Maybe try rolling the X-Wing 45°~90° on it's longitudinal axis, like the X-Wing was performing a barrel-roll as a defensive maneuver.
lake, not trying to yellow your cornflakes, but wouldn’t it be a good idea to FLY the sustainer (or did I miss it) BEFORE you start designing a booster? You may find the sustainer needs more nose weight to be stable, that would significantly affect adding a booster.
i love the concept, it is gonna be quite a challenge. While there are ways to put a streamer on a booster (don’t try a chute, been dere, done dat, deploying a chute to a booster when it is at max velocity [it should be, at separation] isn’t pretty, I had one of eight shroud lines still intact when I did it!), it’s complicated, so your best bet is tumble recovery. Which means it needs to be very light but very tough
something that may help your stability (well, maybe not YOUR stability, but the rocket anyway) is that if you go with the booster, adapt the sustainer DOWN to an A10-3T at least for the first flight.

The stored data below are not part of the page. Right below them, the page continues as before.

Simulation summary

crystal  system  functional  remark  result
the reaction cyclo[CCHCH2CHCHCHCHCH]* + O* → cyclo[CCCH2CHCHCHCHCH]* + OH* on Cu(111)  -  r2SCAN+rVV10//rev-vdW-DF2  not checked against measurements  reaction energy at infinite separation of the adsorbed species -0.32 eV
α-cristobalite SiO2(101) surface with a single-silanol density of 4.9 nm⁻²  reaction O-Sn(NMe2)3* + O3 → O-Sn(NMe2)2(NMeCH2-OOOH)* (oxidant's insertion; following O-H* + Sn(NMe2)4 → O-Sn(NMe2)3* + HNMe2; the grafted Sn is bonded to one O of the surface), in-plane supercell area 1.63 nm²  rev-vdW-DF2//r2SCAN+rVV10  not checked against measurements  ΔE_rxn from the separated reactants to the product -2.18 eV; E_rxn at the most stable site found (product vs. separated reactants) -2.42 eV
the reaction Ti(NH)I2* → TiI2* + NH* on N/Ti-terminated TiN(100)  -  rev-vdW-DF2  this method puts whole depositions too far uphill  reaction energy at infinite separation of the adsorbed species 2.11 eV
Si(111), with one H on each top Si atom  etch step (*Si)2SiF2 + F(g) → (*Si)SiF3 + *Si• (F• breaking the Si-Si back bond; once the site has reacted with 1 HF), 1.15 nm² cell  r2SCAN+rVV10  not checked against measurements; the path was followed in a higher electronic state  ΔE from the separated reactants to the product -4.11 eV
reaction Ru(EtCp)(dmpd)* → Ru(CH3C(CH)CHC(CH2)CH3)(EtCp)* + H* on Ru(10-15)  dmpd: 2,4-dimethylpentadienyl  r2SCAN+rVV10//rev-vdW-DF2  this method puts whole depositions too far uphill  reaction energy at infinite separation of the adsorbed species -1.56 eV
surface step NH3* + Cl* → NH2* + HCl* on the (111) face of nickel  -  r2SCAN+rVV10//rev-vdW-DF2  not checked against measurements  reaction energy at infinite separation of the adsorbed species 1.90 eV
bare (110) face of tungsten  reaction Hf(OtBu)4 → C16H35HfO4* + H* (by C-H scission; Hf(OtBu)4 = tetrakis(tert-butoxo)hafnium) at a full inhibitor layer of acetic acid (bound by AcOH → C2H3O2* + ½ H2; 7.4 per nm²), less one molecule per cell,, in-plane cell area 1.48 nm²  rev-vdW-DF2//r2SCAN+rVV10  not checked against measurements  reaction energy with the products still adsorbed, referenced to the separated reactants 2.83 eV
surface step CH3CH2OH* + F* → CH3CH2O* + HF* on the (111) face of rhodium  -  RPBE//rev-vdW-DF2  not checked against measurements  reaction energy at infinite separation of the adsorbed species -0.15 eV
clean Si(001)-2×1, strained by +3.0% in its plane  reaction Sn (adatom) + Si (top layer) → Sn (top layer) + Si (adatom) (an adatom's exchange into the top layer), 2.51 nm² cell  rev-vdW-DF2//r2SCAN+rVV10  not checked against measurements  reaction energy ΔE 0.23 eV
surface reaction cyclo[CCHCH(O)CHCHCH](a) → CHCHCHCCHCHO(a) on the Ir(111) facet  -  r2SCAN+rVV10//rev-vdW-DF2  not checked against measurements  reaction energy at infinite separation of the adsorbed species -0.59 eV
the reaction Si2H6* → SiH3SiH2* + H* on Si-terminated CoSi2(111) precovered with 16.1 Si per nm²  1.12 nm² cell  rev-vdW-DF2  not checked against measurements  reaction energy at infinite separation of the adsorbed species -0.93 eV
bond-breaking step that turns adsorbed AlBr2Cl into adsorbed AlBr2 plus chlorine adatom on Al/Sc-terminated Al3Sc(111)  -  rev-vdW-DF2  this method puts whole depositions too far uphill  reaction energy at infinite separation of the adsorbed species -0.13 eV
amorphous Si3N4 surface with 4.3 NH2 nm⁻² and 4.3 NH nm⁻²  reaction pyrrole → NC4H4* + H* (by N-H scission, opening one of the surface's Si-N bonds), in-plane cell area 1.16 nm²  optB88-vdW//r2SCAN+rVV10  not checked against measurements; its edge-sharing tetrahedra may be unusually reactive; one patch of a glass that a learned potential made; the slab has a lower form  adsorbed-product state energy with respect to the isolated reactants (with annealing of the surface) -0.73 eV
amorphous SiO2 with one OH group per six Si atoms (Si36O75H6 model)  reaction Si-O + HCl → Si-Cl + H-O of one molecule with one Si-O bond, average of 3 typical bonds  r2SCAN+rVV10  this method missed its lab check on reaction energies; the glass is a bond-switching model; at some sites the attacked bond doesn't fully break; at some sites it includes a lasting rearrangement of the glass  energy of reaction from the separated gas molecule and glass, negative when energetically favored 0.68 eV
RuCl(CO)* dissociation to RuCl* and CO* on the Al-terminated RuAl(100) surface at a precoverage of 5.6 I nm⁻²  slab cell with a surface area of 1.07 nm²  optB88-vdW//rev-vdW-DF2  this method puts whole depositions too far uphill; the surface itself rearranges  reaction energy at infinite separation of the adsorbed species 0.99 eV
Al(CH3CH(CH2)CH3)2* + RhCl(CO)2* → Al(CH3CH(CH2)CH3)2Cl* + Rh(CO)2* on the Al/Rh-terminated RhAl(110) surface  -  RPBE//rev-vdW-DF2  this method puts whole depositions too far uphill; an adsorbate has partly split  reaction energy at infinite separation of the adsorbed species -0.66 eV
H2* → 2 H* on SiCl-precovered Mo(321) (5.4 SiCl/nm²)  slab cell with a surface area of 1.11 nm²  r2SCAN+rVV10//rev-vdW-DF2  not checked against measurements; an adsorbed state may be short-lived; it may split as it lands; the layer is metastable  reaction energy at infinite separation of the adsorbed species -1.00 eV
reaction Ti(CH3CH(CH3)O)4* → Ti(CH3CH(CH3)O)3(CH3C(CH3)O)* + H* on Si-terminated C49-TiSi2(021) (axes a < c < b)  -  r2SCAN+rVV10//rev-vdW-DF2  this method puts whole depositions too far uphill  reaction energy at infinite separation of the adsorbed species -0.42 eV
amorphous WO3 with 4.1 OH per nm² (a model of tungsten's native oxide)  reaction [C4H9S]* + MoO2Cl2 → Cl* + [C4H9S]MoO2Cl at a full inhibitor layer of butanethiol (bound by BuSH + OH* → C4H9S* + H2O; 4.1 per nm²), 1.46 nm² cell  HSE06-D3(BJ)//r2SCAN+rVV10  not checked against measurements; one patch of a glass that a learned potential made  reaction energy with the products still adsorbed, referenced to the separated reactants -0.67 eV
the reaction Cu(CH3N(CH3)CH2CH(CH2)O)* → Cu* + CH3N(CH3)CH2CH(CH2)O* on Al-terminated θ-CuAl2(001)  -  optB88-vdW//rev-vdW-DF2  this method puts whole depositions too far uphill; the surface itself rearranges  reaction energy at infinite separation of the adsorbed species -0.17 eV
hydroxylated m-ZrO2(-111) with 4.5 bridging OH/nm²  reaction O-H* + HfCl4 → O-HfCl3* + HCl at a full inhibitor layer of trimethoxy(propyl)silane (bound by Si(nPr)(OMe)3 + H* → SiC5H13O2* + CH4O; 2.3 per nm²), less one molecule per cell,, in-plane cell area 1.33 nm²  HSE06-D3(BJ)//r2SCAN+rVV10  not checked against measurements  reaction energy with the products still adsorbed, referenced to the separated reactants -2.71 eV; reaction energy between isolated reactants and isolated products -2.22 eV
otherwise H-passivated Si(001)-2×1 surface  reaction GeH3* + H* → GeH2* + H2(g) (elimination from an adsorbed fragment; the group's H leaves with the other site's H) at the two atoms of one dimer (Ge-GeH3 and Ge-H), in-plane supercell area 2.36 nm²  HSE06-D3(BJ)//r2SCAN+rVV10  not checked against measurements; the path's product lies well above the lowest  reaction energy including product desorption 2.24 eV; E_rxn, adsorbed final state, no desorption 2.13 eV; E_des of the gaseous product 0.10 eV
O-bound Ru(CO)3(TMM·H) complex from the reaction of Ru(TMM)(CO)3 (TMM = trimethylenemethane) with surface O-H on amorphous TiO2 having 4.1 OH per nm²  reaction Ru(CO)3(tmm·H)* + H2 → RuH(CO)3(tmm·H)* + H* (with that H on an atom that held the fragment, and then RuC7H8O3 leaves to the gas), in-plane cell area 1.46 nm²  rev-vdW-DF2//r2SCAN+rVV10  not checked against measurements; one patch of a glass that a learned potential made  reaction energy with the products still adsorbed, referenced to the separated reactants -0.26 eV; reaction energy between isolated reactants and isolated products 0.46 eV; product desorption energy 0.72 eV
the reaction SiBrCl* → SiBr* + Cl* on Si-terminated tetragonal MoSi2(112)  -  r2SCAN+rVV10//rev-vdW-DF2  not checked against measurements; the surface itself rearranges  reaction energy at infinite separation of the adsorbed species -0.34 eV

this keeps the tail weight down, which is good For stability.
reduces mass, so gets off pad faster, also good.
A10-3T has a big nozzle bore, which in my opinion increases probability of successful ignition at staging.
two stage rockets tend to got higher (logical) and also frequently the staging is not quite vertical (and occasionally not at ALL vertical), both cases tend to make for a long walk tracking down sustainer, especially if it goes cruise missile on you. You really don’t need much motor in the sustainer as for A successful flight it must be at stable velocity BEFORE the sustainer motor kicks in. So going with the smallest practical motor gives you a “proven” successful staging flight (if it works) with a much safer profile and shorter walk if you hit fecal turbine interaction.

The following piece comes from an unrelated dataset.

{"compound": "TaRuCu3Pt", "space_group": "R3m", "method": "hybrid DFT (HSE06)", "remark": "doubtful: it includes the strain energy of another functional's geometry", "ΔE_mix vs. F-43m TaRuCu4 and F-43m TaRuPt4 [meV/atom]": -33.63}
{"compound": "TaRuCu2Pt2", "space_group": "Imm2", "method": "HSE03", "remark": "doubtful: it includes the strain energy of another functional's geometry", "ΔE_mix vs. F-43m TaRuCu4 and F-43m TaRuPt4 [meV/atom]": -81.64}
{"compound": "TaRuCuPt3", "space_group": "R3m", "method": "DFT (r2SCAN)", "remark": "doubtful: the cell and its end members may not have kept one structure", "ΔE_mix vs. F-43m TaRuCu4 and F-43m TaRuPt4 [meV/atom]": -72.5}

just my (as usual) uninvited opinion, but I can say I have backed this with real world experience.
best wishes!
Why not balsa plywood, since you're using home made anyway?I'm hoping I can build the TIE booster lighter than simulated, and thus minimize nose weight. I plan on home-made basswood plywood for the fins and spars (good strong core), with maybe a foam body and some cardstock for pieces parts.

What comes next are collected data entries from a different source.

Calculated properties

Crystal & Space group & Case & Theory & Remark & Result & experimental value \\
\hline
monoclinic Cu$_{2}$SiS$_{3}$ & #9 & tin substituting for silicon (SnSi), 1 in 6 & r²SCAN & - & unit cell dimension a 6.369 Å; unit cell dimension b 11.15 Å; c lattice constant 6.359 Å; avg. dopant–NN distance (4 neighbors) 2.430 Å; ΔV$_{atom}$/V$_{atom}$ 2.371 % & - \\
KSb$_{2}$Se$_{4}$ & #2 & neutral antisite selenium on the antimony sublattice (SeSb) (5-fold site), 28-atom cell & DFT-LDA & - & net μ$_{spin}$ per cell 0.956 μB; maximum site-projected spin moment 0.218 μB & - \\
Ni$_{2}$Au$_{3}$CuSn$_{6}$ & #164 & neutral antisite gold on the tin sublattice (AuSn) (site 3 of 3), 36-atom cell, from the pure elements & r²SCAN & - & formation energy 0.71 eV & - \\
ThCo$_{9}$Si$_{2}$ & #141 & neutral vacant silicon site (VSi), 24-atom cell & r²SCAN & - & average outward displacement of the defect's nearest neighbors -0.105 Å; displacement d$_{max}$ of the most displaced host atom 0.183 Å & - \\
ScHfCu & - & (100) film, about 8 Å thick, with Li for the outermost Cu & GGA-PBEsol & - & ⟨d$_{NN}$⟩ 2.800 Å; thickness d from the bottommost to the topmost atom 7.651 Å; nearest-neighbor distance between a substituted site and the rest of the film 3.104 Å & - \\
(0 1 0)-oriented InBi surface & #59 & 8.5 Å film & DFT-LDA & - & calculated band gap 0.00 eV & - \\
ZrTiSe$_{3}$Te & #156 & hafnium substituting for titanium (HfTi), 1 in 4 & r²SCAN+D3(BJ) & doubtful & D(E) averaged from about 0.4 eV below to about 0.4 eV above E$_{F}$ 0.233 states/eV per atom & - \\
Li2CeN2 & P-3m1 & (10-11) surface, 10.7 Å film & PET-OMat-S (machine-learned potential) & - & E$_{surf}$ 0.67 J m-2 & - \\
Si & #11 & substitutional aluminum (AlSi) (site 7 of 9), 1 in 36 & HSE & - & calculated largest E$_{g}$ near the Fermi energy 0.905 eV; calculated energy gap between occupied and unoccupied states 0.000 eV & undoped Si (diamond structure, Fd-3m): band gap 1.1 eV (0 K) \\
La$_{4}$CuZn & #123 & - & r²SCAN+SOC & - & D(E) averaged from about 0.4 eV below to about 0.4 eV above E$_{F}$ 1.211 states/eV per atom & - \\
Ba$_{4}$Ag$_{2}$N & - & (010) film, about 12 Å thick (on the ordered crystal's own axes), with Ca for the outermost Ba & r²SCAN & - & calculated band gap 0.00 eV & - \\
KNaPH & P3m1 & (11-20) surface, 7.4 Å film & HSE & - & E$_{surf}$ 0.36 J m-2 & - \\
Ge$_{2}$Mn$_{2}$Y & I4/mmm & (100) slab, 5.8 Å film & r²SCAN & - & total magnetic moment per atom 1.63 μB per atom & - \\
FrNaTe & #129 & - & PET-MAD-S 1.6 (machine-learned potential) & - & mean atomic volume 41.5 Å³/atom & - \\
Ca$_{3}$Sb$_{2}$S$_{4}$Te$_{2}$ & #166 & phosphorus substituting for sulfur (PS) (next to 3 Ca and 3 Sb), 1 in 16 & r²SCAN+D3(BJ) & - & ΔE$_{sub}$ 2.13 eV & - \\
BaCaRu$_{2}$O$_{8}$ & #2 & - & HSE & - & unit cell dimension a 5.400 Å; c lattice constant 22.55 Å & - \\
Mo$_{7}$Ag & #123 & - & r²SCAN & - & unit cell dimension a 6.300 Å; c lattice constant 3.192 Å & - \\
Pt$_{7}$ZnCu & #149 & - & HSE & - & D(E) averaged from about 0.4 eV below to about 0.4 eV above E$_{F}$ 0.594 states/eV per atom; shear modulus (VRH average) 78.84 GPa; Hill-averaged Young's modulus 213.4 GPa; highest Gamma-point phonon wavenumber of the calculated cell 204.6 cm⁻¹; energy of mixing ΔE$_{mix}$ (reference states: Pt$_{7}$Cu$_{2}$ and Pt$_{7}$Zn$_{2}$, both in space group P-31m) -15.53 meV/atom; ν (Hill average) 0.353 & - \\
TaMoS$_{3}$Se & #26 & sheet, 1 layer & MS0 & doubtful & work function 6.07 eV & - \\
IrRhZn$_{4}$Si$_{2}$ & - & (11-20) film, about 8 Å thick & vdW-DF-C09 & - & work function 4.56 eV & - \\
(0 1 0)-oriented SrLa$_{5}$Au$_{6}$ surface & #65 & 7.9 Å film & GGA-PBEsol & - & E$_{surf}$ 0.87 J m-2 & - \\
Ba$_{2}$UCoO$_{6}$ & #225 & - & GAM & doubtful & D(E) averaged from about 0.4 eV below to about 0.4 eV above E$_{F}$ 0.583 states/eV per atom; spin polarization P close to the Fermi level -64.71 % & - \\
(1 0 0)-oriented rutile CrO$_{2}$ surface & - & 4.4 Å film & vdW-DF-cx & - & work function 5.76 eV & - \\
Sc3IrGa2Al3 & - & (10-10) film, about 12 Å thick (on the ordered crystal's own axes), with Sn for the outermost Ga & GGA-PBEsol & doubtful: the average over energy may be far from the value at the Fermi level itself, and can even change the other way & D(E) averaged from about 0.2 eV below to about 0.2 eV above E$_{F}$ 0.689 states/eV per atom & - \\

Why not balsa plywood, since you're using home made anyway?
For grain direction:
What I would do is lay up some home made plywood.
- I'm no expert, and this is just what I've read here from others.
- They say that papering fins is not a substiture for the correct grain direction. If you're using basswood rather than balsa maybe that's different. In your shoes, I wouldn't risk it.
You might not need to make plywood for LPR, maybe take a look at how some Estes kits make larger wings from balsa sheets by joining portions with grain running in the preferred strength direction and using zig-zag edges. for example from the Skydart and from the Jetliner instructions, consider this option if you think you could incorporate a similar technique to keep the weight down. If you plan to go up to MPR, then sure add as much weight and strength as you need, but those techniques might bust through your weight limit for LPR motors. Just an alternative suggestion to consider. You could download the full instruction PDF to see how those parts are cut from the stock balsa sheet and respective grain directions, but kind of obvious:
View attachment 514717
View attachment 514718
you could basically incorporate a coarse grid mosaic of the different grain directions from your 3 plies above into one single ply as a patchwork quilt.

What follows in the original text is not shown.